* PROVIDED PASSAGE *
Saturday, April 12, 2014

Masking What You Can't Face Leaves You Alone With It



It's troubled me my whole life that I don't know the details of my father's past, or family.  That lack of information left him one dimensional to me, which isn't fair.   

He never tried to explain himself with narrative, or anecdote, and there wasn't anyone to do it for him. He was a collection of single notes that were never strung together to make a tune. And he was a man of masks. It's sad how little I know about him.

The void he agreed to when he erased his family eventually engulfed him. He wore his rage mask, or his silent one, when it was necessary to disguise it. His determination to ignore the void enlarged it before it was passed down to me, before it became my inheritance.

Not knowing who, or what, made him the man he was had an effect on how I was made. The fractures, and losses, that composed him were useless in aiding the shape of the man I wanted to be. Without examples to follow, or core values to adopt, I was assured the man I hoped would emerge, wouldn't.

* WHAT THE EXERCISE ASKS *
According to the blog post about the narrator's father, which two masks did he wear when it was necessary to disguise the void?

* DATA *

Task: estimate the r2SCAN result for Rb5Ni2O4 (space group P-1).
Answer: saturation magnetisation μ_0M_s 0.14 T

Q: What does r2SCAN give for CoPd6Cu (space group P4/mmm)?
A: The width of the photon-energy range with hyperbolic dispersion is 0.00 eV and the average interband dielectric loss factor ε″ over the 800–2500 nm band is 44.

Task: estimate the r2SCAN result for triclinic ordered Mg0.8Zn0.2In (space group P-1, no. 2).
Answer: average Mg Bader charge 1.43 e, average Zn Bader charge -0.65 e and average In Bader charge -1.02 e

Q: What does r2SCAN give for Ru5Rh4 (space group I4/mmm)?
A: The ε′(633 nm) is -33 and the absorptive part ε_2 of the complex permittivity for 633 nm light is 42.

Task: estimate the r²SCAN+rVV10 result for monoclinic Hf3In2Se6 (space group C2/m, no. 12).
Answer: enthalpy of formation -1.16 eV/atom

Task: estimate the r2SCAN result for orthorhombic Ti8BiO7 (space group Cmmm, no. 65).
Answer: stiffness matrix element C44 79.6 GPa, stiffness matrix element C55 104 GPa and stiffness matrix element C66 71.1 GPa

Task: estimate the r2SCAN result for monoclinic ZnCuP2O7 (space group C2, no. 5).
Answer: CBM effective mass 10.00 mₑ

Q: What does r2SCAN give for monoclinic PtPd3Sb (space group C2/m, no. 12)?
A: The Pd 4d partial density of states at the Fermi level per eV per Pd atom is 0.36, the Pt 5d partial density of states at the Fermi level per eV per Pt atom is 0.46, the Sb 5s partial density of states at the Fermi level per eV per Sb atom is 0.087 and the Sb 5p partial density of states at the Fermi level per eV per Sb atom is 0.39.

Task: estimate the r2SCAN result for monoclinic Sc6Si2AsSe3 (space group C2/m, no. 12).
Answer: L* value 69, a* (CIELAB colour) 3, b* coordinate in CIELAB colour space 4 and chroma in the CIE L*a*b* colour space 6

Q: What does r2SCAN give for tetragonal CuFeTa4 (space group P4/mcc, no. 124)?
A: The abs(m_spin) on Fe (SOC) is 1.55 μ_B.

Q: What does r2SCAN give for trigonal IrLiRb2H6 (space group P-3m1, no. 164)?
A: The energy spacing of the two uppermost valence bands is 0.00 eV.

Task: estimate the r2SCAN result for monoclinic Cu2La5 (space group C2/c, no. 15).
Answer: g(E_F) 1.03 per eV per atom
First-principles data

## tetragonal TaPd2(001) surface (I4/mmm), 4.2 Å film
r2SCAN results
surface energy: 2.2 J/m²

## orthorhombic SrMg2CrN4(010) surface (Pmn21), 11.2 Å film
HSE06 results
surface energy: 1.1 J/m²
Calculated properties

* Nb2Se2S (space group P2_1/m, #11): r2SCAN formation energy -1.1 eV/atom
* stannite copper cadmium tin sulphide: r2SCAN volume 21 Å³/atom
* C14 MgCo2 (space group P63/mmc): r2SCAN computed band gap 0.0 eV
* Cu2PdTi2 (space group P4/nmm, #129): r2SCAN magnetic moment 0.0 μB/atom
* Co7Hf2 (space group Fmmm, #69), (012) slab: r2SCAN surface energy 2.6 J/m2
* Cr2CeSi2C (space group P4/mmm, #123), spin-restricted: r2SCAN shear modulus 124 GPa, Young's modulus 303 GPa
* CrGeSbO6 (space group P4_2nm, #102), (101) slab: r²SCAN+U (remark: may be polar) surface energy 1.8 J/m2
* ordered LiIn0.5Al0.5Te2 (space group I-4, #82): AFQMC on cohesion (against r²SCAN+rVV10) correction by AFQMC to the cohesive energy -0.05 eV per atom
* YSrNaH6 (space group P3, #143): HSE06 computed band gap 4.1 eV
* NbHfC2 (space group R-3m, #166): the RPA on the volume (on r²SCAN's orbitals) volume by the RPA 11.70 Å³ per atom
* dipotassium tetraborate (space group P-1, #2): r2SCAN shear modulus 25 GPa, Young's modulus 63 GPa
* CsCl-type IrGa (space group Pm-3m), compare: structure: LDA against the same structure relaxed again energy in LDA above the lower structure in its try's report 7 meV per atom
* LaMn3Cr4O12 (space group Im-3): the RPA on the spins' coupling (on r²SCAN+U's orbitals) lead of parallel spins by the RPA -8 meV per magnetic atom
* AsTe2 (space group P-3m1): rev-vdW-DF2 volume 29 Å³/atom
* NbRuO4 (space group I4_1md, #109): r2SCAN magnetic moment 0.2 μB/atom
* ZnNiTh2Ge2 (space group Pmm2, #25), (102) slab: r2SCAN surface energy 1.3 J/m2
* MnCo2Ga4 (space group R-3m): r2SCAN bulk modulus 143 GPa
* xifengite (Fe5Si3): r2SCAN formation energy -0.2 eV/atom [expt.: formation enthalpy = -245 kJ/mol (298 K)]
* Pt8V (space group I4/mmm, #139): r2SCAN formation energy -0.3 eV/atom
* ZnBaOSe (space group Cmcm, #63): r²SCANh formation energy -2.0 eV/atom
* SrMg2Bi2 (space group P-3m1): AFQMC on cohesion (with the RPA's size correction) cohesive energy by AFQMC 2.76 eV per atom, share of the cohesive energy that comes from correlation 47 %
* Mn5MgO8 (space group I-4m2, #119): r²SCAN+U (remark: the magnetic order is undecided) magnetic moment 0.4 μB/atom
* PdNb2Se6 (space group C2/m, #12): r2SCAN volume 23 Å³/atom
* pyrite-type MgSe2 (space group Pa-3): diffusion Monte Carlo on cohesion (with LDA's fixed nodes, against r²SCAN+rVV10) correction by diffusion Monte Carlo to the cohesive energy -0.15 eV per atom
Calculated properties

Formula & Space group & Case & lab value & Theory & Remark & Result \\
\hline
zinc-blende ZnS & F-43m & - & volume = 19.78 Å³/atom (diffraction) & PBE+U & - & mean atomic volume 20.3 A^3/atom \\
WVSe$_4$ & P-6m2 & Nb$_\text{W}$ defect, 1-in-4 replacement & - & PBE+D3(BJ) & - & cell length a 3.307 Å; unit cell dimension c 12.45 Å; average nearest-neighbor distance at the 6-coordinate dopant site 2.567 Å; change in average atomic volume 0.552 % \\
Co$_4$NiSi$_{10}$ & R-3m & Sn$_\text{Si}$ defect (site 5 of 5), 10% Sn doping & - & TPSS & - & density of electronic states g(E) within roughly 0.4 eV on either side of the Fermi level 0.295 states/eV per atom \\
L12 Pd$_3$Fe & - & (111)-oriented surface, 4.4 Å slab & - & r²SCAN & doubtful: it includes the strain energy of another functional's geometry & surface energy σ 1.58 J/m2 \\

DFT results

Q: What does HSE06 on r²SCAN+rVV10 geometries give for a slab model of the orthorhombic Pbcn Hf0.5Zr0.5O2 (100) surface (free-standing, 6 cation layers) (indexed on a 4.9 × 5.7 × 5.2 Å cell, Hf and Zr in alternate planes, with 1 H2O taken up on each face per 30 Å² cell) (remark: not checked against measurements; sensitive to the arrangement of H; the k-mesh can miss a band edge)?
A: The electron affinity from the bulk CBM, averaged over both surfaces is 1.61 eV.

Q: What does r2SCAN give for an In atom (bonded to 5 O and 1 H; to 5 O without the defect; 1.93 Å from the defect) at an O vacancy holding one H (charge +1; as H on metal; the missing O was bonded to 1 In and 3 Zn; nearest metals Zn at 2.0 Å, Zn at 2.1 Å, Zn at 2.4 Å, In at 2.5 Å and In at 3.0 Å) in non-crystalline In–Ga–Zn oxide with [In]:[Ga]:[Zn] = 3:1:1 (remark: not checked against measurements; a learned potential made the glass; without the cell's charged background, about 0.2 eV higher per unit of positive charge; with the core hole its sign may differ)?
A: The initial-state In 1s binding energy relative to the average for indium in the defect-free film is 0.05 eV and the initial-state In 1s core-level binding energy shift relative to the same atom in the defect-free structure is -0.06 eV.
...
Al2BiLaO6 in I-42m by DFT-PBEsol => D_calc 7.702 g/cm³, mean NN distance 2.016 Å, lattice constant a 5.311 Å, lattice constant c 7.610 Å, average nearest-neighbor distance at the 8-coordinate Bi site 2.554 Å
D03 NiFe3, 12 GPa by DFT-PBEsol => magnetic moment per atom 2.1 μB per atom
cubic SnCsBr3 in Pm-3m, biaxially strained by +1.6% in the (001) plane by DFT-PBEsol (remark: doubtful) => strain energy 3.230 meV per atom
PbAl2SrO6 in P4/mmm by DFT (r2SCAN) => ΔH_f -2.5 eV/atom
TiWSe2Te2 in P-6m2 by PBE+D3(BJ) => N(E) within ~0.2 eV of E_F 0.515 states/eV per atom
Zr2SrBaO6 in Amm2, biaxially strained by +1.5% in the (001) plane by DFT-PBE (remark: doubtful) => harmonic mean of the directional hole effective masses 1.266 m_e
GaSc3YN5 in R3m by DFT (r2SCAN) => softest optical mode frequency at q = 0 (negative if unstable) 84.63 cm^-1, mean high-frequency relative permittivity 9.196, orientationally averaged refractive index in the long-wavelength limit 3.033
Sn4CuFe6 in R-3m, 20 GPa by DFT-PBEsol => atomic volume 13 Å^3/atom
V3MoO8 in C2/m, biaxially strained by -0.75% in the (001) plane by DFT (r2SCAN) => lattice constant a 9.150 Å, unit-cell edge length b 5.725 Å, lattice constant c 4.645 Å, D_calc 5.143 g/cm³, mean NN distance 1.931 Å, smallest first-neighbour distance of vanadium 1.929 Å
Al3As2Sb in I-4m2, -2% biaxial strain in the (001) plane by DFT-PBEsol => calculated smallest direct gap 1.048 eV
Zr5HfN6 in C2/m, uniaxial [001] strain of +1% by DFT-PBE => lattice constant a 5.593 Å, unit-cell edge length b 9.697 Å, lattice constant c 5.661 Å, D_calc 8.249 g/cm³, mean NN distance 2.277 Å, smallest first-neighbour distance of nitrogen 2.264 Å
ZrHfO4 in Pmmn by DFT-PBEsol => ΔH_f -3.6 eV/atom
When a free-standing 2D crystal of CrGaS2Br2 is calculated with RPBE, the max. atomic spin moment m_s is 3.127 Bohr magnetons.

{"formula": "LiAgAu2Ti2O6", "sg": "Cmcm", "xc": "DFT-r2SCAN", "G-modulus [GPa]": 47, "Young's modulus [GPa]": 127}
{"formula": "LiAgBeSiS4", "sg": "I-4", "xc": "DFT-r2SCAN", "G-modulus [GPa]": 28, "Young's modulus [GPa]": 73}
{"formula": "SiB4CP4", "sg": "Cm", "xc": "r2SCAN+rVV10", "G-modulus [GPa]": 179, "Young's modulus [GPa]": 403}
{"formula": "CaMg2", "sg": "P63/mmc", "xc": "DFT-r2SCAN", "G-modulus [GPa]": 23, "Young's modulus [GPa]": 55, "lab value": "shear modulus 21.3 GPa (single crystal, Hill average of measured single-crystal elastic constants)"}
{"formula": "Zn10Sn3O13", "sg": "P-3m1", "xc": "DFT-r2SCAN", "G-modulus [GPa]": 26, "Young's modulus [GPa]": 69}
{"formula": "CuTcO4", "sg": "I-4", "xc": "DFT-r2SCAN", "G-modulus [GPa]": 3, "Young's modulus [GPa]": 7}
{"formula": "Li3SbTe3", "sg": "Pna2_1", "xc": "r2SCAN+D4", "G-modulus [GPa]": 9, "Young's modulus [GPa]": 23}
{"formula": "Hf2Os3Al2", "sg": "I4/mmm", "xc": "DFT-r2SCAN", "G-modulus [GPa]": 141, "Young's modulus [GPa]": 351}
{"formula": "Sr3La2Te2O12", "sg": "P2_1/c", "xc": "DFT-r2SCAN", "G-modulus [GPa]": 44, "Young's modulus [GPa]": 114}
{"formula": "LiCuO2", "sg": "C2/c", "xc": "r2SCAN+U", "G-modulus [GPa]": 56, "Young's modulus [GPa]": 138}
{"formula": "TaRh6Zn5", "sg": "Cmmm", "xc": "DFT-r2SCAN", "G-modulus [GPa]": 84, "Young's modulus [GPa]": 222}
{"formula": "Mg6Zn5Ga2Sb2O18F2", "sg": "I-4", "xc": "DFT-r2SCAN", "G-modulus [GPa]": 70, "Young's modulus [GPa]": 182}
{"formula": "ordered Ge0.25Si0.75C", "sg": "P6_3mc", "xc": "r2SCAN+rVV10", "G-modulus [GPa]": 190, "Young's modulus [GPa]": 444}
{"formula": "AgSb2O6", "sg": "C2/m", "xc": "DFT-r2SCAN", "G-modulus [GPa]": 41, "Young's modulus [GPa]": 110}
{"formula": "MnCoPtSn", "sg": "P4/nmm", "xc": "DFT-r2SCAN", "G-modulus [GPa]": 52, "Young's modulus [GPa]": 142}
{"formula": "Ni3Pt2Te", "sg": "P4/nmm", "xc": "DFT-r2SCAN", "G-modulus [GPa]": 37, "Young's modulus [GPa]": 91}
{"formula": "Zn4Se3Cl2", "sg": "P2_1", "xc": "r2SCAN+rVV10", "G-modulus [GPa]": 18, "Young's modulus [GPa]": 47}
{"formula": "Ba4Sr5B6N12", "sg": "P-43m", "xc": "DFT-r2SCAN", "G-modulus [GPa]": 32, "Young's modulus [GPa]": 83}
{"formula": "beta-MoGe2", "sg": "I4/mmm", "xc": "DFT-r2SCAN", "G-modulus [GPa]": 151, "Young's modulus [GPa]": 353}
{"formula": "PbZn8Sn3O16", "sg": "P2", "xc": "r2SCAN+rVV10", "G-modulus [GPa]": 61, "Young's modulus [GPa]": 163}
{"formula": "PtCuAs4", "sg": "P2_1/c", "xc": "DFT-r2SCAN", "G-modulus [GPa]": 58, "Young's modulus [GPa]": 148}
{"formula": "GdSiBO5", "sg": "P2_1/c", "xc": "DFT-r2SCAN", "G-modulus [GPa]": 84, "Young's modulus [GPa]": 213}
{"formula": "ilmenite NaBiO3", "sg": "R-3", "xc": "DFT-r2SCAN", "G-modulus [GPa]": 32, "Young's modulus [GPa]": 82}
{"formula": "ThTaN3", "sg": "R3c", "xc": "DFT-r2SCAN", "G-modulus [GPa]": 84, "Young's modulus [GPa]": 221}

* REPLY TO THE EXERCISE *
His rage mask or his silent one.